Those who read about Verdun or Stalingrad, and expound theories later to friends, over a cup of coffee, haven’t understood anything. Those who can read such accounts with a silent smile, smile as they walk, and feel lucky to be alive.”
Guy Sayer, The Forgotten Soldier
By kind permission of Batsford Brassey, Inc
“Chris, I sympathize with your difficulties in writing the new book. Twenty years is a long time, and I would imagine your feelings about the war and the country have, to say the least, become very complex. And it can’t be easy looking back into and writing in detail about the darker times of one’s life. (I try to forget them!) I wish I could believe that everything does indeed happen for a reason. I’m inclined though to the view that things just happen—either for good or ill—but there’s nothing more to it than that. From within our own outlook our lives have a sense of permanence and inviolability that makes us think that when they are breached there must be a reason. But as you yourself will only know too well, having seen lives cut down in the random lottery of war, that sense of permanence is a grand illusion, and in reality life is fragile and all too easily swept aside.
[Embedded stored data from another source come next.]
Estimates, from a fitted model

Columns: ML-estimated thermal conductivity k [W/(m K)]; ML-estimated temperature of fusion [kelvin]
Tl3NO4: 0.89 615
SrRh2O4: 5.2 1862
Zr2.22Sc0.78Ni3Sb4: 3.14 1657
Ca9Er2Au6O21: 1.86 1672
Ca2SiS4: 2.56 1597
CsScAs2O7: 2.21 1472
Zn0.95Cu0.05CO3: 3.60 1132
K2ZnGeS4: 1.37 1099
Ca3Ga2As4: 2.01 1489
P7SnAu3: 3.07 1093
Re3Se4F [P-1]: 1.40 1196
Zn0.84Be0.032Cd0.008Mg0.12Se [#216]: 3.76 1556
EuZn2Cu2Sn2As6: 1.45 1054
MgSe3: 1.57 880
ZrNiP [#216]: 10.9 1984
Zn0.4Cd0.6Al2Se4: 1.81 1435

Crystal; Symmetry; Case; Functional; Remark; Result
In2Mg6N; P4/mmm; (101) facet; ML-r2SCAN; -; surface energy 0.9 J/m²
SnTiRu2; I4_1/a; -; ML-r2SCAN; -; resistivity at 300 K 36 μΩ cm
W2Sn3TiO14; Pm; -; ML-HSE06; -; static permittivity 24
Th2Sc13Al3N11; R-3m; neutral N vacancy, N-rich; ML-r2SCAN; -; defect formation energy 4.5 eV
Ir; Fm-3m; dilute Ba solute; ML-r2SCAN; -; heat of solution from its element 5.5 eV
CaAu5 contact on AlGaN2(0001); -; -; ML-r²SCAN with HSE06 band edges; this method failed a lab check; electron barrier 1.8 eV
amorphous Fe46B38Co16; -; -; ML-r2SCAN; a learned potential made the glass; formation energy 0.0 eV/atom
monolayer PbI2 on Mg(0001); -; -; ML-r²SCAN+rVV10; -; unrelaxed work of separation 0.2 J/m²
Pm-3m LaZn(110) on P4/nmm WO3(001); -; -; ML-r²SCAN+rVV10 with HSE06 band edges; this method failed a lab check; electron barrier -1.0 eV
W contact on N-terminated diamond(110); -; -; ML-r2SCAN; -; interface energy 5.1 J/m²
(Nb2O5)0.393(Ta2O5)0.402(La2O3)0.075(SiO2)0.131 glass; -; -; ML-r²SCAN with HSE06's shift; "a learned potential made the glass; this method failed a lab check"; estimated Tauc gap 4.4 eV
Pd2Ni2Mg5La5; C2/c; -; ML-r2SCAN; -; shear modulus 19 GPa
Zn3CuRu; Cmcm; -; ML-r2SCAN; -; estimated band gap 0.0 eV
ML h-BN contacted by Ru(10-11); -; -; ML-r²SCAN+rVV10 with HSE06 band edges; this method failed a lab check; electron barrier 2.4 eV
CoGe2S4; P-1; -; ML-r2SCAN; -; mean electron mass 1.0 electron masses
NdPrH3I3; P2_1; -; ML-r2SCAN; -; shear modulus 13 GPa
monolayer MoS2 on HfSiS; -; -; ML-r²SCAN+rVV10; -; unrelaxed work of separation 0.3 J/m²
Bi2PdSr; Immm; -; ML-r²SCAN+rVV10; -; estimated band gap 0.0 eV
Hf2Zn8Mg27Li2O40; P1; (1-10) facet; ML-r2SCAN; -; ionization potential 4.9 eV
monolayer ZrS2 on Ir(111); -; -; ML-r²SCAN+rVV10; -; unrelaxed work of separation 1.7 J/m²
In2Pt2La; Pmmn; (101) facet; ML-BEEF-vdW, on RPBE's structures; -; adsorption energy of CO by BEEF-vdW -1.1 eV
(ZnO)0.622(SnO2)0.342(Ga2O3)0.036 glass; -; -; ML-r²SCAN+rVV10; a learned potential made the glass; density 6.0 g/cm³
cubic InSb(111)B/palmierite-type Ba3V2O8(0001) stack; -; -; ML-r²SCAN+rVV10 with HSE06 band edges; -; valence offset (film less substrate) 3.6 eV
AuRhSe2; R-3m; -; ML-r²SCAN+rVV10; -; energy of formation -0.3 eV per atom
Estimates, from a fitted model

compound | ML-estimated forbidden gap [electron volts]
LiFeSe2 = 0.64
Mn0.2Zn0.8SiN2 = 3.9
Li0.2Na0.8MgVO4 = 3.5
HfS1.03Se0.97 = 1.5
BiFeAsO5 (space group No. 2) = 2.2
ZnSn0.1Ge0.9N2 = 2.9
In4Ge3S10 = 2.1
FeCl3O9 = 3.0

MoIr3 on GaN(10-10) by ML-r²SCAN → γ_int 2.44 J/m^2
Mg in contact with H-terminated diamond(111) by ML-r²SCAN → γ_int -0.27 J/m^2
W in contact with F-terminated diamond(001) by ML-r²SCAN → γ_int -0.27 J/m^2
PdGa5 in contact with AlAs(001) by ML-r²SCAN → γ_int 0.54 J/m^2
Gd3Si5 on β-Ga2O3(001) by ML-r²SCAN → γ_int -2.11 J/m^2
TiGa3 in contact with In2AsP(001) by ML-r²SCAN → γ_int 0.85 J/m^2
ScNiGa2 in contact with Si(110), with segregated As by ML-r²SCAN → γ_int 0.60 J/m^2
La3S4 in contact with 4H-SiC(000-1) by ML-r²SCAN → γ_int 2.03 J/m^2
Yb in contact with α-Ga2O3(0001) by ML-r²SCAN → γ_int -6.57 J/m^2
Mo3Si on diamond(110) by ML-r²SCAN → γ_int 4.15 J/m^2
TiPt3 in contact with ZnTe(001) by ML-r²SCAN → γ_int 1.05 J/m^2
NbAu2 on InAs(001) by ML-r²SCAN → γ_int 0.96 J/m^2
TiZn2 in contact with AlGaN2(0001) by ML-r²SCAN → γ_int -0.18 J/m^2
Cr3Ga in contact with AlSb(110) by ML-r²SCAN → γ_int 1.58 J/m^2
RuGa in contact with GaSb(001) by ML-r²SCAN → γ_int 0.72 J/m^2
ZrVSi in contact with ZnO(0001) by ML-r²SCAN → γ_int -2.84 J/m^2
VSi2 in contact with InGaAs2(110) by ML-r²SCAN → γ_int 1.62 J/m^2
Hf2Ni on c-BN(110) by ML-r²SCAN → γ_int 2.48 J/m^2
SrSi on InGaP2(001) by ML-r²SCAN → γ_int -0.64 J/m^2
ZrIr3 in contact with ZnSe(001) by ML-r²SCAN → γ_int 0.66 J/m^2
LaH2 on CdS(0001) by ML-r²SCAN → γ_int -2.34 J/m^2
Ir in contact with In2AsP(001) by ML-r²SCAN → γ_int 0.75 J/m^2
PtGa2 in contact with BP(001) by ML-r²SCAN → γ_int 1.10 J/m^2
AuGa in contact with GaN(0001) by ML-r²SCAN → γ_int 1.25 J/m^2
ScPd3 in contact with GaN(000-1) by ML-r²SCAN → γ_int 1.11 J/m^2
LaOs2 on Si(111) by ML-r²SCAN → γ_int -0.92 J/m^2
Y2C in contact with InP(110) by ML-r²SCAN → γ_int -2.05 J/m^2
Ta5Si3 in contact with AlGaN2(0001) by ML-r²SCAN → γ_int 2.15 J/m^2
PtSn in contact with β-Ga2O3(001) by ML-r²SCAN → γ_int 1.51 J/m^2
Ho in contact with β-Ga2O3(100) by ML-r²SCAN → γ_int -6.92 J/m^2
Sn in contact with BAs(110) by ML-r²SCAN → γ_int 0.90 J/m^2
Ag3In on Cd2SeTe(110) by ML-r²SCAN → γ_int 0.48 J/m^2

Saying that, though, when you manage to come through bad or wasted times, or overcome personal problems or tragedy, these can themselves come to constitute reasons of a sort—reasons to live your life one way rather than another, reasons for holding some things valuable rather than other things, and—in an important way—reasons for holding one’s own life to be uniquely valuable. (Nietzsche was onto something I think with his idea of amor fati—learning to love one’s fate, instead of bemoaning it, or denying it, or wishing it could be otherwise.) That way you can see that no part of your life is really wasted or valueless. Look at the unique value of what you’ve been doing in recent years and are doing now, and what it means to other people.”